Win No. 1 on the board
The Reds were 5-4 winners over the Angels on a RBI single in the bottom of the ninth by Joey Votto. Click here for the complete game story, which will include (once the second version is published) a breakdown on the strategy by both sides in the bottom of the ninth.
Your 3 stars:
No. 3 star: Mat Latos (6 2/3 ip, 7 H, 3 ER, 1 BB, 8 K, 2 HR) Latos, he of the 2-8 record and 5.73 ERA lifetime in March/April coming in, was pretty brilliant. His best inning was the fourth when he struck of the side of Pujols, Hamilton and Trumbo. In both the fifth and sixth innings, Latos helped himself with double plays on the ground. Two elevated pitches led to a pair of homers that kept the Angels in the game.
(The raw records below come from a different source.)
formula & space group & functional & incompressibility [GPa] & measured \\
\hline
Ag$_{3}$VO$_{4}$ (silver orthovanadate) & R3c & r2SCAN meta-GGA & 63 & - \\
titanium chromium iron nitride (Ti$_{6}$CrFe$_{5}$N$_{2}$) & R$\bar{3}$m & r2SCAN meta-GGA & 170 & - \\
RuScPb₂O₆ & C2/m, no. 12 & r2SCAN meta-GGA & 168 & - \\
orthorhombic magnesium metasilicate perovskite & - & r2SCAN meta-GGA & 257 & bulk modulus 258 GPa (perovskite, powder, static compression XRD) \\
high-temperature barium metasilicate & - & r2SCAN meta-GGA & 61 & - \\
MgSO$_{4}$·4H$_{2}$O & P1 & r²SCAN+rVV10 & 34 & - \\
Mn₂SiC & P6₃/mmc, no. 194 & r2SCAN meta-GGA & 190 & - \\
sodium bismuth vanadium oxide (NaBi$_{2}$VO$_{6}$) & Cc & r²SCAN+rVV10 & 54 & - \\
CdBeSe2 & Pna21 & r²SCAN+rVV10 & 66 & - \\
CrF$_{7}$O$_{2}$Tc$_{2}$ & C2/c & r²SCAN+U & 39 & - \\
Ti5VCrBi & P4/mmm & r2SCAN meta-GGA & 99 & - \\
AsCuFeO$_{5}$ & Pnma & r²SCAN+U & 130 & - \\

No. 2 star: Brandon Phillips (1-for-3, 3-run HR) Phillips came close to a homer with a nice drive that was caught in the second inning. In the fourth, he got all of a C.J. Wilson 1-1 pitch and launched it well over the left field fence. His move to the cleanup spot for Ryan Ludwick is already paying off.
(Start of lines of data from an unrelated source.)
Compound, Space group, System, experiment, Theory, Remark, Result
orthorhombic disilicon dinitride oxide, "Cmc21, no. 36", "interstitial Cl diffusion, charge state +1", -, HSE06, -, migration barrier (along [0 0 1]) 0.80 eV
MgO, -, "K migration by the interstitial mechanism, rock-salt, charge +1", -, r2SCAN, "The lowest form's or the saddle's largest moves, in the smaller cell and then in HSE06, add up to over 0.8 Å, so HSE06's value is less sure; this method missed its lab check", migration barrier (in all three dimensions) 1.23 eV
BaSr3Ti4O12, "P4/mmm, no. 123", "Ba vacancy (V_Ba) diffusion, ion charge: 2, path: the easiest", -, r2SCAN on a learned potential's paths, -, migration barrier 4.75 eV
BN, -, "Si migration by the interstitial mechanism, zinc-blende, charge 0", -, HSE06, "At the highest saddle the closed shell isn't the lowest electronic state; r2SCAN's value in the smaller cell, where this and the later corrections are taken, differs from the larger cell's by 0.22 eV; this method missed its lab check", migration barrier (in all three dimensions) 5.95 eV
silicon, -, "vacancy-mediated N diffusion on the Si sublattice, charge state 0, unpaired electrons: 1", -, HSE06, "The program warned of excitonic_instability at the lowest form or on the highest hop, so an electronic state may not be the lowest", migration barrier (in all three dimensions) 3.28 eV; top of the highest hop in which the guest moves 3.28 eV
anatase titanium dioxide, -, "interstitial Ni diffusion, charge state +2, unpaired electrons: 2", -, HSE06, this method missed its lab check, migration barrier (in all three dimensions) 0.68 eV
In2O3, Pbcn, "In migration by the vacancy mechanism, charge: 3, path: the easiest", -, HSE06 on a learned potential's paths, -, migration barrier 0.89 eV
ordered crystalline IGZO, -, "interstitial F diffusion, charge state -1", -, CCSD(T) embedded in RPA+, this method missed its lab check, migration barrier (along [0 1 0]) 1.07 eV
zinc telluride, -, "vacancy-mediated Al diffusion on the Zn sublattice, charge state -1", -, r2SCAN, -, migration barrier (in all three dimensions) 1.51 eV; top of the highest hop in which the guest moves 1.51 eV
GaP, -, "V migration by the interstitial mechanism, zinc-blende, charge 0, unpaired electrons: 5", -, RPA+ on r2SCAN's orbitals, -, migration barrier (in all three dimensions) 0.93 eV
monoclinic zirconium dioxide, "P21/c, no. 14", "interstitial In diffusion, charge state +1", -, r2SCAN, -, migration barrier (within the (1 0 0) plane) 2.11 eV; upper bound on the migration barrier (in all three dimensions) 2.16 eV
MgV2O4, I41/a, "Mg migration by the vacancy mechanism, charge: 2, path: the easiest", -, r2SCAN+U on a learned potential's paths, -, migration barrier 0.60 eV
germanium, -, "interstitial N diffusion, charge state +1", -, HSE06, "The final single points moved r2SCAN's barrier by -0.13 eV, so it depends on the k-points, or on which electronic state a run finds", migration barrier (in all three dimensions) 0.86 eV
Ca2Pt2Al, C2/c, "Ca migration by the vacancy mechanism, path: the easiest", -, r2SCAN on a learned potential's paths, -, migration barrier 0.84 eV
hexagonal lanthana, "P-3m1, no. 164", "vacancy-mediated Fe diffusion on the La sublattice, charge state -3, unpaired electrons: 5", -, r2SCAN, -, migration barrier (within the (0 0 1) plane) 1.49 eV; top of the highest hop in which the guest moves 1.36 eV; upper bound on the migration barrier (in all three dimensions) 2.04 eV
aluminum, -, vacancy-mediated Mn diffusion on the Al sublattice, "Al (Fm-3m): activation energy of diffusion 2.2 eV (for Mn, lattice diffusion)", r2SCAN, -, migration barrier (in all three dimensions) 1.21 eV; top of the highest hop in which the guest moves 1.21 eV; activation energy of diffusion 1.96 eV; vacancy formation energy 0.79 eV; solute-vacancy binding energy (positive if they attract) 0.04 eV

“When you hit fourth, you’re No. 1 goal is to drive in runners,” Phillips said. “That’s what I tried to do. I’m not worried about my batting average. I’m not worried about getting anybody over. I’m not worried about bunting. My job is to drive in runners.”
No. 1 star: Joey Votto (1-for-3, RBI single, two walks) After the Chris Heisey sac bunt in the ninth moved Shin-Soo Choo to second base, Votto hit a first-pitch breaking ball through the right side for the game winner that snapped a 4-4 tie.
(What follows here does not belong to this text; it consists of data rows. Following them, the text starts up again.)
compound; space group; case; theory; lower wavelength bound of a waveguide's anomalous-dispersion regime [nm]
KInTe₂; I4/mcm; -; MPB, on r2SCAN+rVV10 with the gap of HSE06; 834
Zn₃In₂S₆; R3; -; MPB, on r2SCAN+rVV10 with the gap of HSE06; 735
ordered ZnSe₀.₂₅S₀.₇₅; R3m; -; MPB, on r2SCAN+rVV10 with the gap of HSE06; 678
monoclinic SrBiO₃; -; -; MPB, on r2SCAN with the gap of HSE06; 1151
SrCaTi₂O₆; Cmcm; -; MPB, on r2SCAN with the gap of HSE06; 689
defect chalcopyrite HgIn₂Te₄; I4̄; -; MPB, on r2SCAN+rVV10 with the gap of HSE06; 1151
bixbyite lutetium oxide; -; -; MPB, on r2SCAN with the gap of HSE06; 557
SrPbGeO₄; P2₁2₁2₁; -; MPB, on r2SCAN with the gap of HSE06; 710
Sr₂GaTaO₆ (strontium gallium tantalate); I4/m; -; MPB, on r2SCAN with the gap of HSE06; 575
cubic double perovskite barium magnesium tungstate; -; gap: G0W0; MPB, on r2SCAN with the gap of G0W0@r2SCAN; 605
Zn₃BeTe₄; P4̄3m; -; MPB, on r2SCAN with the gap of HSE06; 716
HgZn3Te4; Pmn21; -; MPB, on r2SCAN+rVV10 with the gap of HSE06; 915
calcium ferrite-type strontium indate; -; -; MPB, on r2SCAN with the gap of HSE06; 659
Pb2ZrTiO6; P4mm; -; MPB, on r2SCAN with the gap of HSE06; 627
KLa₂NbO₆; C2/m; -; MPB, on r2SCAN with the gap of HSE06; 608
K₂AuBi; Cmcm; -; MPB, on r2SCAN+rVV10 with the gap of HSE06; 982
K₂Ca₂Si₂O₇; P3̄1m; -; MPB, on r2SCAN with the gap of HSE06; 620
AgZn₂InTe₄; I4̄; -; MPB, on r2SCAN with the gap of HSE06; 1201
zincblende aluminum arsenide; -; -; MPB, on r2SCAN with the gap of HSE06; 662
Mg3MoN4; Pmn21; -; MPB, on r2SCAN with the gap of HSE06; 664
BaIn₂Te₄; Cccm; -; MPB, on r2SCAN+rVV10 with the gap of HSE06; 838
Sr6Nb2O11; P1; -; MPB, on r2SCAN with the gap of HSE06; 642
K₂CN₂ (potassium cyanamide); C2/m; -; MPB, on r2SCAN+rVV10 with the gap of HSE06; 761
Sr₃CaTi₄O₁₂; Im3̄m; -; MPB, on r2SCAN with the gap of HSE06; 691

Votto, who got his first hit of the season, was not expecting an intentional walk there.
“I needed to be prepared for whatever I was going to be presented with. I assumed nothing,” Votto said. “I was pitched to. I was prepared beforehand so I wasn’t stunned if they were going to pitch to me or if they were going to walk me. I want to be surprised every time I get intentionally walked. That’s what I tried to do. I think that’s the right way to play the game.”
*Reds pitchers have totaled 27 strikeouts through two games — including 10 on Wednesday.
*Had the game gone to extras, it would have been the first time since 1943 the Reds played more than nine innings in each of the first two games of a season.